Jem Cohen

Every project by Jem Cohen is born from the collecting and editing of diverse visual materials archived while traveling. Going beyond the usual categorizations, his works illustrate a particular visual and descriptive documentary sensibility that unites narrative approach and audiovisual components. Confines between documentary fiction and film experimentation are constantly blurred and questioned. What results is a space of lyrical narration that combines fragments of reality and rapid annotations and impressions, with attention to sensitive and volatile data. Resembling a cine-essay/personal diary hybrid, Cohen’s works are simultaneously portraits of places and people as well as situations that constitute a specific way of observing. They are greatly characterized by a subjective viewpoint that observes and portrays the world through the eye of the movie or video camera. Precisely in this sense, his works often possess the pensive tone of memory, a memory substantiated by words, sounds, and images that are recombined and reedited beginning with personal archives and documentation. Working mainly with 16 mm and 8 mm film, often re-elaborated in video, almost all of Cohen’s work has been carried out with a solitary and introspective approach. Constant attention is dedicated to the desire to investigate and shed light on what seems invisible—those traces of daily life and ephemeral moments, often ignored but of significant impact, that influence the real world.
Cohen recently produced his first full-length film and in the course of his career he has received important awards and taken part in numerous film festivals. [F.B.]

List of Works

This Is a History of New York, 1988
video, black and white, sound, 23 min.
Purchased with the contribution of the Compagnia di San Paolo
This work is based on a selection of Super-8 semi-documentary shots taken along the streets or in places of New York, which is where the artist lives.
Seven frames with seven architectural layerings, seven human miseries, threatening or extraordinary buildings, and humanity of all kinds are the protagonists. New York seems like the accumulation and inventory of various eras and civilizations.

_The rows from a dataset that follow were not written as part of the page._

First-principles data

Calculations on tetragonal AlHf<sub>5</sub>Zn<sub>4</sub> (P4/mmm) with OFR2 yield a density of states within about 0.2 eV of the Fermi level of 0.422 states/eV per atom.

Calculations on monoclinic AsTe<sub>4</sub>Ti (P2/m) with HSE06+D3(BJ) yield a density of states within about 0.2 eV of the Fermi level of 0.330 states/eV per atom.

Calculations on orthorhombic La<sub>4</sub>N<sub>4</sub>NiPd (Cmmm) with DFT-PBEsol yield a density of states within about 0.2 eV of the Fermi level of 0.215 states/eV per atom.

Calculations on tetragonal AlGaInP<sub>3</sub> (I4mm) with SCAN yield a density of states within about 0.2 eV of the Fermi level of 0.262 states/eV per atom.

Calculations on hexagonal AgInSr (P-62m) with DFT-r2SCAN yield a density of states within about 0.2 eV of the Fermi level of 0.579 states/eV per atom, a shear modulus (Hill average) of 22.08 GPa, a Young's modulus (Hill average) of 56.56 GPa, an elastic constant C11 of 67.30 GPa, an elastic constant C12 of 26.89 GPa and an elastic constant C13 of 32.52 GPa.

With DFT-HSE06, we obtain for tetragonal AgAl<sub>3</sub>Pr (I4mm) (+1.5% biaxial strain in the (100) plane, other dimensions held) a density of states within about 0.2 eV of the Fermi level of 0.225 states/eV per atom, a spin polarisation near the Fermi level of -3.07 %, a largest spin moment on one atom of 2.039 μB, an energy relative to the unstrained cell of 4.363 meV/atom and a mean in-plane stress, positive in tension of 2.667 GPa.

Calculations on monoclinic Se<sub>3</sub>Te<sub>3</sub>WZr<sub>2</sub> (Cm) (at 4 GPa) with r2SCAN+rVV10 yield a density of states within about 0.2 eV of the Fermi level of 0.435 states/eV per atom, a shear modulus (Hill average) of 33.84 GPa, a Young's modulus (Hill average) of 85.39 GPa and a Poisson's ratio (Hill average) of 0.262.

With DFT-HSE06, we obtain for YRhC (P42/mmc) (on the lattice of YCoC) a density of states within about 0.2 eV of the Fermi level of 0.378 states/eV per atom, a shear modulus (Hill average) of 69.42 GPa, a Young's modulus (Hill average) of 183.9 GPa, an elastic constant C11 of 522.7 GPa, an elastic constant C12 of 78.08 GPa and an elastic constant C13 of 96.73 GPa.

Calculations on VAl2Mo2C5 (R3m) with LAK yield a density of states within about 0.2 eV of the Fermi level of 0.393 states/eV per atom.

Calculations on cubic Cu<sub>5</sub>La (F-43m) with BEEF-vdW yield a density of states within about 0.2 eV of the Fermi level of 0.554 states/eV per atom.

With DFT-r2SCAN, we obtain for trigonal Ta<sub>2</sub>W<sub>7</sub> (P-3m1) a density of states within about 0.2 eV of the Fermi level of 0.322 states/eV per atom.

With DFT-PBEsol, we obtain for tetragonal NiP<sub>2</sub>U (P4/nmm) (+1.5% biaxial strain in the (001) plane, other dimensions held) a density of states within about 0.2 eV of the Fermi level of 1.310 states/eV per atom, a spin polarisation near the Fermi level of 65.27 %, a largest spin moment on one atom of 1.125 μB, an energy relative to the unstrained cell of 7.517 meV/atom and a mean in-plane stress, positive in tension of 5.101 GPa.

With DFT-r2SCAN, we obtain for Ba2InSnP (P21/m) (on the lattice of Ba2GaSnP) a density of states within about 0.2 eV of the Fermi level of 0.120 states/eV per atom.

With SCAN+rVV10, we obtain for orthorhombic Al<sub>3</sub>Rh<sub>5</sub> (Cmmm) (+1% biaxial strain in the (001) plane, other dimensions held) a density of states within about 0.2 eV of the Fermi level of 0.527 states/eV per atom.

With MS-B86bl, we obtain for Fe2PtPd3Ir2 (Pmmm) (on the lattice of Fe2PtPd3Ni2) a density of states within about 0.2 eV of the Fermi level of 0.886 states/eV per atom, a spin polarisation near the Fermi level of -0.11 % and a largest spin moment on one atom of 3.251 μB.

Calculations on tetragonal Au<sub>8</sub>TaZr (P4/m) with HSEsol yield a density of states within about 0.2 eV of the Fermi level of 0.434 states/eV per atom.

Poetic documentation, photographic evocativeness, and social portraits are all interwoven in a composition without words.

Lost Book Found, 1996
video, color, sound, 37 min.
Purchased with the contribution of the Compagnia di San Paolo
This work constitutes a vast and subtle meditation on the reality of urban living. Working with a two-fold approach between documentary and narration, the video is about a mysterious small book that contains long lists of objects, places, and events. Filmed with a partially-concealed, hand-held camera, the work penetrates into an unknown New York, soliciting attention for the manifold components and evocations that emerge for an “underground” point of view and suggesting the all-involving feeling of losing one’s way in the city.

Instrument, 1999
video, color, sound, 1 min. 55 sec.
Purchased with the contribution of the Compagnia di San Paolo
Created in collaboration with the post-rock group Fugazi (originally from Washington), this work condenses a period of time that spans ten years, following the evolution of the band. Having little in common with musical documentaries, this project is instead an attempt at offering an image of musicians in daily contact with the most delicate part of their work: musical creation.
By mixing different formats, this video assembles live excerpts from concerts, trips, rehearsals, interviews, and moments of interaction with the audience.